Questions:
(1) List the six countries whose heads of state met before the "Bishkek Declaration" was signed, according to the news digest.
(2) Use the news digest to answer these questions.
(a) How much will the authorized start-up capital of the Russian-Vietnamese bank be?
(b) What share of its uncut diamonds does Russia export?
(c) In what year was the Central Asian economic union established?

### Selected extract ###

RUSSIA AND VIETNAM CREATE JOINT BANK. Russia and Vietnam have joined
forces to establish a bank in Vietnam that will service Russian-
Vietnamese joint ventures, ITAR-TASS reported on 28 August. The bank
will mainly service the Russian-Vietnamese joint oil venture
Vietsovpetro, which was created in 1985. It will also handle Vietnam's
debt payments to Russia. The report said that Vietcombank, Vietnam's
largest bank, will own half the bank and that two Russian banks,
Imperial and National Credit, will own 20% each. A Russian government
oil firm, Zarubezhneft, will own 10%. The protocol of intent was signed
last week in Hanoi, and officials anticipate charter approval within six
months. The authorized start-up capital of the bank will be $10 million.
-- Thomas Sigel, OMRI, Inc.

DIAMOND INDUSTRY IN GOOD FINANCIAL SHAPE. Russia's main diamond producer
reported sales of $628 million in the first half of the year and said it
was in good financial shape, ITAR-TASS reported on 28 August. AK Almazy
Rossii-Sakha Vice President Semen Zelberg told the news agency that
sales were $28 million over projections. Russia exports 95% of its uncut
diamonds, most of which are mined by the company in Siberia. Almazy-
Rossii sold $1.14 billion worth of diamonds in 1994, mostly through the
South African De Beers-run cartel. The company is currently
renegotiating a new contract with De Beers, and Zelberg complained that
the cartel's new price list is "unacceptable" to the Russian side. --
Thomas Sigel, OMRI, Inc.


THIRD TURKIC SUMMIT . . . Following a two hour meeting of the heads of
state of Azerbaijan, Kazakhstan, Kyrgyzstan, Turkey, Turkmenistan, and
Uzbekistan, a 21 article "Bishkek Declaration" was signed in Bishkek on
28 August, Western and Russian media reported the same day. Overall,
this summit, like its two predecessors, was longer on rhetoric than on
substance. Kyrgyzstan Foreign Minister Roza Otunbayeva termed the
"Turkic alliance," part of the Bishkek Declaration, the key document
signed by all participants in the summit; she said it was a cultural
union based on "the community of cultures, languages, and traditions,"
Interfax reported on 28 August. Initiatives advanced by Uzbekistan,
Kazakhstan, and Kyrgyzstan for holding various international conferences
on security, cooperation, and confidence building in Central Asia, or
Asia in general, were adopted. Participants in the summit also backed
Turkmenistan's efforts to be recognized as a neutral state; expressed
concern over ongoing conflicts in Tajikistan, Afghanistan, and former
Yugoslavia; and called upon the OSCE to take a more active role in
resolving these problems. Russia's reaction to the proceedings was
unusually muted; this may be connected with Moscow's decision to hold
its own summit of Turkic-speaking countries in Moscow in September. In
his opening speech to the meeting, Turkish President Suleyman Demirel
sought to allay Russian fears concerning the gathering of "siblings and
related communities" but urged the latter to avoid becoming dependent on
other states by moving their natural gas and oil through Turkey en route
to world markets, international media reported. -- Lowell Bezanis, OMRI,

. . . AND DETRACTORS. President Islam Karimov of Uzbekistan expressed
his reservations about the effectiveness of economic cooperation among
Turkophone countries, Interfax reported on 28 August. He termed the
suggestions made to date "confused" and emphasized that Central Asian
economic cooperation should be stepped up. Specifically, he called for
Turkmenistan and Tajikistan to join in the Central Asian economic union,
established in 1994 by Kyrgyzstan, Kazakhstan, and Uzbekistan. Karimov
also said Uzbekistan will not participate in such gatherings in future
if they are "strikingly political." The same day, ITAR-TASS noted that
Turkmen President Saparmurad Niyazov had told the other participants in
the summit not to rush into a Turkic-language alliance. He was quoted as
saying "a common language" cannot become a platform for a "political
bloc." He also said that close attention to ties with Russia, other CIS
states, and Iran would go hand in hand with efforts directed toward
regional integration with Turkey. -- Lowell Bezanis, OMRI, Inc.

### Stored data ###

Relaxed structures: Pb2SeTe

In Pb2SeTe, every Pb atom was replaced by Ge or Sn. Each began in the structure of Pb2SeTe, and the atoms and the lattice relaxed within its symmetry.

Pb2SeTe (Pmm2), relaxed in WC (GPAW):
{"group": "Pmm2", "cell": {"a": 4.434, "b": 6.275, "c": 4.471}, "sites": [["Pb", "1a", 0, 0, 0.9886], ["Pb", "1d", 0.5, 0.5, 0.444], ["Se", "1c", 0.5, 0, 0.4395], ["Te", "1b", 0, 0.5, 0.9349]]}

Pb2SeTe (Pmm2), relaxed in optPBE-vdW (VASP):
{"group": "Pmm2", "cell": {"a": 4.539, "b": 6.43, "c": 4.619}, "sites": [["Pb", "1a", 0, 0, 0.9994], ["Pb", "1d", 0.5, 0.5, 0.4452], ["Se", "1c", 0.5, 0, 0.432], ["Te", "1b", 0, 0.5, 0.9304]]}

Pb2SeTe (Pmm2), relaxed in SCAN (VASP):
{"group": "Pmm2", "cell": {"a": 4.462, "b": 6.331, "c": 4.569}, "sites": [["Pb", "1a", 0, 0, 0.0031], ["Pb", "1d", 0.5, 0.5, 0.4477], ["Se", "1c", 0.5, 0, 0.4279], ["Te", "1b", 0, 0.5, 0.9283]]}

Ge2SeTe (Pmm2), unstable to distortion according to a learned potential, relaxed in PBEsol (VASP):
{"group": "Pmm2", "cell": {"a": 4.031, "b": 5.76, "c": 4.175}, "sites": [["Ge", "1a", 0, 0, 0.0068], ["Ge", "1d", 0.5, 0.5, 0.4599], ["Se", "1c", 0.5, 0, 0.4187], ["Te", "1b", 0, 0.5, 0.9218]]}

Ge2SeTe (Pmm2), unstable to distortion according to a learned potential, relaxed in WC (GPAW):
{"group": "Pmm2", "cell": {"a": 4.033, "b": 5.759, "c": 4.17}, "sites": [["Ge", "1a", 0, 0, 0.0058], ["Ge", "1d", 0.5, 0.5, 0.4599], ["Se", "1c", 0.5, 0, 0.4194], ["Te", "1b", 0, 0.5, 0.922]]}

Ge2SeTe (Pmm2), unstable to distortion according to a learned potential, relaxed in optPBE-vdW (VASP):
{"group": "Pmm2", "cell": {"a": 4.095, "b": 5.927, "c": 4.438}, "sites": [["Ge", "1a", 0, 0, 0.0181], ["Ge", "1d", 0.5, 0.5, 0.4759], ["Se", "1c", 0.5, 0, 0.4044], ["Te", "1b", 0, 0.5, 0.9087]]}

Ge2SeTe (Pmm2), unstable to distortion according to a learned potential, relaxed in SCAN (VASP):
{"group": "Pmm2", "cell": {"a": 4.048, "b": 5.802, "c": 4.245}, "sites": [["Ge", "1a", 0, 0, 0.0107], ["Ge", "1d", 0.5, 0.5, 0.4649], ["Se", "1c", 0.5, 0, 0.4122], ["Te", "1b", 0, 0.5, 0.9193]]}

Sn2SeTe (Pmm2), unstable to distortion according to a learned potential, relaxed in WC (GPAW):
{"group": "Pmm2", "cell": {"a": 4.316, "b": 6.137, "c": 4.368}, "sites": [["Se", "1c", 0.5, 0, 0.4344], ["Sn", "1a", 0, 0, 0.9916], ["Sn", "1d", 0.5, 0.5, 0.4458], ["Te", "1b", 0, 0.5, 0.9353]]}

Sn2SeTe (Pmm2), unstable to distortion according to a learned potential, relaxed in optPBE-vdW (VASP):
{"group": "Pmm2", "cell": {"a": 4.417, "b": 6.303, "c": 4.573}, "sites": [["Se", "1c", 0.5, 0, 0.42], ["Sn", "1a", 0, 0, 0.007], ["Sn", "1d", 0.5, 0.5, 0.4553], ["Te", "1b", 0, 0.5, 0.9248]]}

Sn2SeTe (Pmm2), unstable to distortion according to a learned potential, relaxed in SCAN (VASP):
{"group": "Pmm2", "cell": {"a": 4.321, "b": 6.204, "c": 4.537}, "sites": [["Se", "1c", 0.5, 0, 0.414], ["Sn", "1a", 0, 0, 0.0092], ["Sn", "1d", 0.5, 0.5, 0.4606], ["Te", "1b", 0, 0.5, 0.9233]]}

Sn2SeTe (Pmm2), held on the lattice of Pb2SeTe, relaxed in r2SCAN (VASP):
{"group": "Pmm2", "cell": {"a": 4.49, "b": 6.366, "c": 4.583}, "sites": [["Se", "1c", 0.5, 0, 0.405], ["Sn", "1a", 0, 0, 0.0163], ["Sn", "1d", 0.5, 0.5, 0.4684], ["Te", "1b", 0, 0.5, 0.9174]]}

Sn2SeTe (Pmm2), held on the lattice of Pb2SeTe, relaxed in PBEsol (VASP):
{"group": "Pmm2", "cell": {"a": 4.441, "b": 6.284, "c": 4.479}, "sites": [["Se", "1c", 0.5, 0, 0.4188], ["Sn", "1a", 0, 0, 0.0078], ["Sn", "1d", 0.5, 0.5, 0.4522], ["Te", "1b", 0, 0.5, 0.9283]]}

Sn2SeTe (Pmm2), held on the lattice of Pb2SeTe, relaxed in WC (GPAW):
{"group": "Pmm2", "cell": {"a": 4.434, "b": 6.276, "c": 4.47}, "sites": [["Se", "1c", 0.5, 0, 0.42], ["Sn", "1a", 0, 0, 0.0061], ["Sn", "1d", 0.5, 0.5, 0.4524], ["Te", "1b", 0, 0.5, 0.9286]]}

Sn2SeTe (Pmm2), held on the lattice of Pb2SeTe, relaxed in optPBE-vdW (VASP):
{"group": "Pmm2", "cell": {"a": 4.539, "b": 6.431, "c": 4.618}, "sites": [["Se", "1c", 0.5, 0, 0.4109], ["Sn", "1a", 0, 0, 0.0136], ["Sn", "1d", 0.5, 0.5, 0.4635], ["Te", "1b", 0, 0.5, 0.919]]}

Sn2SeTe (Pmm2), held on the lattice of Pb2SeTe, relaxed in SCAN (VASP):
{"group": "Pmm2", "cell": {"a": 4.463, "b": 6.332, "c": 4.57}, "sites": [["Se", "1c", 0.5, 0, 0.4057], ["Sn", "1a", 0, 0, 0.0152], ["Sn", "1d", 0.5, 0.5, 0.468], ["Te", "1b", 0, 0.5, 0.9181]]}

###
### Stored data ###

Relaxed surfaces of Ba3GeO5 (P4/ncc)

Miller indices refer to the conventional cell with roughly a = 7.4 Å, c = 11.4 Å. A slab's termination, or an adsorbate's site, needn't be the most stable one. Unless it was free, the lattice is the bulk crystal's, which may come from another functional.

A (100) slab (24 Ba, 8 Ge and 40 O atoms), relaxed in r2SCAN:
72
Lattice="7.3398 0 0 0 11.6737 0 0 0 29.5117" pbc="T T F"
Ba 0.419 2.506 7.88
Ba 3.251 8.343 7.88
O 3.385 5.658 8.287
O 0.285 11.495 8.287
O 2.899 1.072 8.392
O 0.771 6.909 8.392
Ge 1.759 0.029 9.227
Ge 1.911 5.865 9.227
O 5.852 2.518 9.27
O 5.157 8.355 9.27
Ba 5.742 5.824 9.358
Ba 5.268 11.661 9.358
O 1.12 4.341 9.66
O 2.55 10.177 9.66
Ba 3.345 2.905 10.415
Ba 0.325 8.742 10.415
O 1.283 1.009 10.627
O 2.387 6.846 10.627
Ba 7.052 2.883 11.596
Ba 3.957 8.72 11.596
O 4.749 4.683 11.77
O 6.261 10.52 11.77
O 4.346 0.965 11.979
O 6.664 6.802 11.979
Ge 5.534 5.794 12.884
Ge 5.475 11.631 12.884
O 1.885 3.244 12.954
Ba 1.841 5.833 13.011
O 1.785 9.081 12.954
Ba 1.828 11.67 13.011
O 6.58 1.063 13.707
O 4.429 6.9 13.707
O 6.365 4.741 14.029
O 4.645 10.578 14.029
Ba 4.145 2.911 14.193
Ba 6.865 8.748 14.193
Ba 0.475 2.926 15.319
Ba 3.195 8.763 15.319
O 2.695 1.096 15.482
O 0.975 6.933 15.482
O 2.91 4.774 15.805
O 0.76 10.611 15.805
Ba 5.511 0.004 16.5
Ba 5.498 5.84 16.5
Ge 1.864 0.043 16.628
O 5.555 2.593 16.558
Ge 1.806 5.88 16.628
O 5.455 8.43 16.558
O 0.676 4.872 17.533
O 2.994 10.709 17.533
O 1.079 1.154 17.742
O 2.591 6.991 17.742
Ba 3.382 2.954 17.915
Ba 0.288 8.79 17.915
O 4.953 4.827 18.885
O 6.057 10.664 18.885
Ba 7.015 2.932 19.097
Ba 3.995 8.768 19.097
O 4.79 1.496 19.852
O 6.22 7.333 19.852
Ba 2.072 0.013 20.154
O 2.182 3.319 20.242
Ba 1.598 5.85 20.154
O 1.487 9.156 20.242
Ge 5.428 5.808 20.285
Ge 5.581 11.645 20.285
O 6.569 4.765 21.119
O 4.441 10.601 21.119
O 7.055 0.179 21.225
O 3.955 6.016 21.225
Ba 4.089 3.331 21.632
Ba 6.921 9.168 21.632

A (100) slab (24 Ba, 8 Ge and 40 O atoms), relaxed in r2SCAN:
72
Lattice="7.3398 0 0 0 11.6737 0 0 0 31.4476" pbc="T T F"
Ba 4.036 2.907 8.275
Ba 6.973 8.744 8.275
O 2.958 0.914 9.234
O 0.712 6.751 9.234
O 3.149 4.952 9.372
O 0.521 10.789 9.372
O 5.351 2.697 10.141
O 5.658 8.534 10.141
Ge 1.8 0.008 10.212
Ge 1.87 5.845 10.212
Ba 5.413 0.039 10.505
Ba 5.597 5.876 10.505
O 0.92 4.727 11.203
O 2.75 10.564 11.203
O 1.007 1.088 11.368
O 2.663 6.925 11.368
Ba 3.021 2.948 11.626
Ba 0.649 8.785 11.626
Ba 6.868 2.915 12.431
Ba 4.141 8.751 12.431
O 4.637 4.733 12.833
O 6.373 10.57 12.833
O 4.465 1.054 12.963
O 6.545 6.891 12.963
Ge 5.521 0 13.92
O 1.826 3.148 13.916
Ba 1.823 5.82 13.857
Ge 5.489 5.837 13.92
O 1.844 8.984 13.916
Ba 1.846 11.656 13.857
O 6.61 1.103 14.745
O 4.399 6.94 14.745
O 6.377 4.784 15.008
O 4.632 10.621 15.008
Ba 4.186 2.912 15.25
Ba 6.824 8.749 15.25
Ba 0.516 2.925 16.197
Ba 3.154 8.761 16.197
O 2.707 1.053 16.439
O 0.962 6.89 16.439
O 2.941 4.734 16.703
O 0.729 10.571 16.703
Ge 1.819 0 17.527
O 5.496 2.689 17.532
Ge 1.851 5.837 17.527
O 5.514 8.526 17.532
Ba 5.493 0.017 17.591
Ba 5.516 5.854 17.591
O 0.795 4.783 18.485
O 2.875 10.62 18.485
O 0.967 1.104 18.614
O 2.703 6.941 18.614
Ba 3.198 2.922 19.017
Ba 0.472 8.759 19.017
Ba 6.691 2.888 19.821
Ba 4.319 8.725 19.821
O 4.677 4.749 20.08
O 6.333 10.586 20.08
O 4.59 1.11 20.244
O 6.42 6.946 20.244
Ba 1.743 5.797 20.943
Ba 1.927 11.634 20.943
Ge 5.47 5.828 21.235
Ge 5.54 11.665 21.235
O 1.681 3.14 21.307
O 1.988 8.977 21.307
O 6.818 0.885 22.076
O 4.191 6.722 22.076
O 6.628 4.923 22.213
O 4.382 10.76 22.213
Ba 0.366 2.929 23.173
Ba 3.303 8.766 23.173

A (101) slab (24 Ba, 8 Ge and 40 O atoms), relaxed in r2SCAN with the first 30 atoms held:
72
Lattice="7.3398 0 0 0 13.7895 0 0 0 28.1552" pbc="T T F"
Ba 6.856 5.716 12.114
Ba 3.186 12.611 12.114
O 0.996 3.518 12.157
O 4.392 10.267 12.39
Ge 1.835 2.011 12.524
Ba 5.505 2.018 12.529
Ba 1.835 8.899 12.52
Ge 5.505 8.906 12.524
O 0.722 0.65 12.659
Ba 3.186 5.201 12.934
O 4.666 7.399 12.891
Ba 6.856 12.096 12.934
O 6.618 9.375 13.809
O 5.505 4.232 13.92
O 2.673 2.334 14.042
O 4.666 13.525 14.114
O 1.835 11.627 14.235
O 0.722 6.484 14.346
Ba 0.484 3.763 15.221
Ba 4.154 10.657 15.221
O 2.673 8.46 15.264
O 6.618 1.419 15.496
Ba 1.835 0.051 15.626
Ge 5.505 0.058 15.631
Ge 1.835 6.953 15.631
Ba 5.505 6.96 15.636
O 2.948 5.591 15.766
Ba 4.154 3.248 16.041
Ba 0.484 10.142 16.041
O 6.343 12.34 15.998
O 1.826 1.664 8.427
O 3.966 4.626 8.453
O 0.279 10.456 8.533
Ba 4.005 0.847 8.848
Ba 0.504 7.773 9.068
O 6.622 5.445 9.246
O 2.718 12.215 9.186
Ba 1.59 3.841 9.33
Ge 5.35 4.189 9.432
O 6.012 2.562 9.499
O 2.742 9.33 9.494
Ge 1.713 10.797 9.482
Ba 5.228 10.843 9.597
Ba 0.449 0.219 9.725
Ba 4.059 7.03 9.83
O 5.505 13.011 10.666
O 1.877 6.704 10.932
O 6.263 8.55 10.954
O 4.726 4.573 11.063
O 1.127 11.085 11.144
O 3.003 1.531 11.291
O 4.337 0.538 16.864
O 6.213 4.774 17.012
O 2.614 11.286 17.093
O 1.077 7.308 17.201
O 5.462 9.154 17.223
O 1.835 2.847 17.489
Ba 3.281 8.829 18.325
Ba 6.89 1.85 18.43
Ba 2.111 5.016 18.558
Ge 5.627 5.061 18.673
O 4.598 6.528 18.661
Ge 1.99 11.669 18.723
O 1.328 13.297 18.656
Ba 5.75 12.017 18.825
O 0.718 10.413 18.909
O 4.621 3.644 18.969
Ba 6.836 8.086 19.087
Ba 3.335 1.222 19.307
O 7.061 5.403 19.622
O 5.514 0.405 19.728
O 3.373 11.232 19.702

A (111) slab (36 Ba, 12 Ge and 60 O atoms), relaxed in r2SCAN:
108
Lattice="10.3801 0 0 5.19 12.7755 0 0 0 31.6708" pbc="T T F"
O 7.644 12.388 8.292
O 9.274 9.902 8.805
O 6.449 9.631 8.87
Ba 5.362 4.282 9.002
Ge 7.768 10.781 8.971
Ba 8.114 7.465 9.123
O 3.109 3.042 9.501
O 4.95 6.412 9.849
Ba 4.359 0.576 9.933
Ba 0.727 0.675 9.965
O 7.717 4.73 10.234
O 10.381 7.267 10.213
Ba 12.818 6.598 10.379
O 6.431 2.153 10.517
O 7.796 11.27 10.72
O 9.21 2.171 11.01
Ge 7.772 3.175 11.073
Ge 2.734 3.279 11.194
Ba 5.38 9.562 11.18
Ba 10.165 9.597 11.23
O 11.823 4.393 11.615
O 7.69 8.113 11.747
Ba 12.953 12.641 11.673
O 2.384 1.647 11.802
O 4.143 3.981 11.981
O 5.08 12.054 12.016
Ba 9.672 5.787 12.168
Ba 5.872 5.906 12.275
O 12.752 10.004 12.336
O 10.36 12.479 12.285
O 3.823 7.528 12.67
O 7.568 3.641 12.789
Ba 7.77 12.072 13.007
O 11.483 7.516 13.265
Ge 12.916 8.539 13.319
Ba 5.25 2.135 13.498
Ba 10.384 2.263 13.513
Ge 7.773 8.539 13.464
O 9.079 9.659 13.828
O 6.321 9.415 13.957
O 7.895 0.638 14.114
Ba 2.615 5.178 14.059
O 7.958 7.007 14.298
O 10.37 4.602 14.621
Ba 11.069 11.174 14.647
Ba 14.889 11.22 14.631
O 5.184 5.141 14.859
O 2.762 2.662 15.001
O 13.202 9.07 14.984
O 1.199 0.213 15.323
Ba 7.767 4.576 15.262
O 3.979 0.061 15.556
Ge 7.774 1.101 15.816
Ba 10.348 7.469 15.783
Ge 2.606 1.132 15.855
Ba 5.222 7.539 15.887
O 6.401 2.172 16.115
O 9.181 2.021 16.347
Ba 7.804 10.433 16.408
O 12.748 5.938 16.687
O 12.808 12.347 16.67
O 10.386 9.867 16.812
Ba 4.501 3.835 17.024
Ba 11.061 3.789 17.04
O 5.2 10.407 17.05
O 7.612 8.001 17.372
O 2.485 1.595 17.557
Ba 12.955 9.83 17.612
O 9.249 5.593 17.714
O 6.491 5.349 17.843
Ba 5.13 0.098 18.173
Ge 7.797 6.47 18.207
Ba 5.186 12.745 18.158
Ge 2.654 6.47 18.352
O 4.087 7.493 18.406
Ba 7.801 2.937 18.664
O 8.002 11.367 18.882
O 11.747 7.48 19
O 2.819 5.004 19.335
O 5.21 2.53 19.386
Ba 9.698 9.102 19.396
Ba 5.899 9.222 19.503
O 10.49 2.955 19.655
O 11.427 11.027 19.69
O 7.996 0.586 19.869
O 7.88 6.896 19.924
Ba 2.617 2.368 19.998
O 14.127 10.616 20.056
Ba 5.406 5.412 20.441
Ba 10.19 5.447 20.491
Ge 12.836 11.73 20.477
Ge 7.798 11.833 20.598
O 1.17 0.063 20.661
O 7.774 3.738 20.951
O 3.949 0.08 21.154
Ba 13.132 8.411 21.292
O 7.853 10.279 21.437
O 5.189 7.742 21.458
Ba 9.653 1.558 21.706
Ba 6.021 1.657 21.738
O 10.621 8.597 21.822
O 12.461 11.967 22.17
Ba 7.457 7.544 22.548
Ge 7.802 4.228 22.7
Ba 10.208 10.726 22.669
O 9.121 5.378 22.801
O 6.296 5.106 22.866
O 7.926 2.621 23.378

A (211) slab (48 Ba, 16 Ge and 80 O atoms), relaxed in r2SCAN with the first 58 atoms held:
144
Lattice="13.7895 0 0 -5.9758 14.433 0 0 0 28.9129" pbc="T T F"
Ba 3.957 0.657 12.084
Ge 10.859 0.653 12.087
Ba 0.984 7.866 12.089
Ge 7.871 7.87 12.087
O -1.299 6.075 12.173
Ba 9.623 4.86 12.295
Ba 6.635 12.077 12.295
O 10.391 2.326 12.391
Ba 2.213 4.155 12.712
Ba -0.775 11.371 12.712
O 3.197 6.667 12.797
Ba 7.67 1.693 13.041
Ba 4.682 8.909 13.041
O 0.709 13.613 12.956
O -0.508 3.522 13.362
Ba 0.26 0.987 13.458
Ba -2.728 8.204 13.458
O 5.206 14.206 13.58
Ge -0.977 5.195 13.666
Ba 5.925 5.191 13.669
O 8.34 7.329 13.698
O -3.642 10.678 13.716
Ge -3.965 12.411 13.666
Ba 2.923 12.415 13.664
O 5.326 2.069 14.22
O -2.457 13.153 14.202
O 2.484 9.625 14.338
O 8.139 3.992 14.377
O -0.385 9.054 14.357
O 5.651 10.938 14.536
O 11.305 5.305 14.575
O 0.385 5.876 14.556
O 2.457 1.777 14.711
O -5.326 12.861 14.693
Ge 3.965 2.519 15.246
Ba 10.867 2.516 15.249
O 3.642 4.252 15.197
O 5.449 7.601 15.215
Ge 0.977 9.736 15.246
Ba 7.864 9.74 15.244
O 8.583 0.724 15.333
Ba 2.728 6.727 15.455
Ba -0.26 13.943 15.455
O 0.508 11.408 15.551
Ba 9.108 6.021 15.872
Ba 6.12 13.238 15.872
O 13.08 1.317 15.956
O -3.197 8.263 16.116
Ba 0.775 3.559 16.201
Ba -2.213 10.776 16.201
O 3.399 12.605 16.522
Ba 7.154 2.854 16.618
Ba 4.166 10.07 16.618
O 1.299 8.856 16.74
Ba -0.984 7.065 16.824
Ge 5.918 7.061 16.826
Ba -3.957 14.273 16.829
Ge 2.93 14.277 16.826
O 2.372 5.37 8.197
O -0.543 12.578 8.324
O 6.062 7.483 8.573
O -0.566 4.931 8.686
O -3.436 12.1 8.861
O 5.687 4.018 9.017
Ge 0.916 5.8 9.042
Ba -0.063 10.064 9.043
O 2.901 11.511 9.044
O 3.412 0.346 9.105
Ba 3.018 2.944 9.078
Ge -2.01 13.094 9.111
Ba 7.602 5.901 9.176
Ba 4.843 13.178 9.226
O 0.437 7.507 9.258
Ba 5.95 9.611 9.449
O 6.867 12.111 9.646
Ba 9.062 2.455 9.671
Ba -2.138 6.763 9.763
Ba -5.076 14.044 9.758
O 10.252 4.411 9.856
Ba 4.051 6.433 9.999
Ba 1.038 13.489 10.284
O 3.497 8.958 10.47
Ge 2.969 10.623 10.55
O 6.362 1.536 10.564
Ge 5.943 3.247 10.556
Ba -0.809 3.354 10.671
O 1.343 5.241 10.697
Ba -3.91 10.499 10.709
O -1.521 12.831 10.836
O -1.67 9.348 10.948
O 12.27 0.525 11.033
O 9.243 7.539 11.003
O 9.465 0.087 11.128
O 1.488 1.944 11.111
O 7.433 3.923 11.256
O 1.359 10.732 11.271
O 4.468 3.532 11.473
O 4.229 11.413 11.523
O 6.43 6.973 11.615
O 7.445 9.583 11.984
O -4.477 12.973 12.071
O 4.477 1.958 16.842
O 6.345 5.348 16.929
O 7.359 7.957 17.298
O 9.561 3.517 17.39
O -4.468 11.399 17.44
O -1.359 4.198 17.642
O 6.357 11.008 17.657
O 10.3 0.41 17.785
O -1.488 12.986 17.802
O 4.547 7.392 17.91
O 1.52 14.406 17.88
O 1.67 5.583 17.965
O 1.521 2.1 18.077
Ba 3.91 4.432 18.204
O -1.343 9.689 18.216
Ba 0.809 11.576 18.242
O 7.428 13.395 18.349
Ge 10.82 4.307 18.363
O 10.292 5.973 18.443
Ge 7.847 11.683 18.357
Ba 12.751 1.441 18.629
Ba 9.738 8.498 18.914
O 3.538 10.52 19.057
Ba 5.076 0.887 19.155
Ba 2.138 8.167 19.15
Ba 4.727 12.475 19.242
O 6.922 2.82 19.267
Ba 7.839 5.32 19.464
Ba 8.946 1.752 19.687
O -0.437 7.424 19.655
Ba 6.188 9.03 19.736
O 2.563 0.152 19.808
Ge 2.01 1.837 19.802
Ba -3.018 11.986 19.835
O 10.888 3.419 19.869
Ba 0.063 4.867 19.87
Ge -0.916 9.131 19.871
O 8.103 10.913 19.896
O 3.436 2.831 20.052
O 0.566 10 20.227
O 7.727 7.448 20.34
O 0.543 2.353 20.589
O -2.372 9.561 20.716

###

Responses in order:
(1) The six countries are Azerbaijan, Kazakhstan, Kyrgyzstan, Turkey, Turkmenistan, and Uzbekistan.

(2)
(a) The authorized start-up capital of the bank will be $10 million.
(b) Russia exports 95% of its uncut diamonds.
(c) The Central Asian economic union was established in 1994.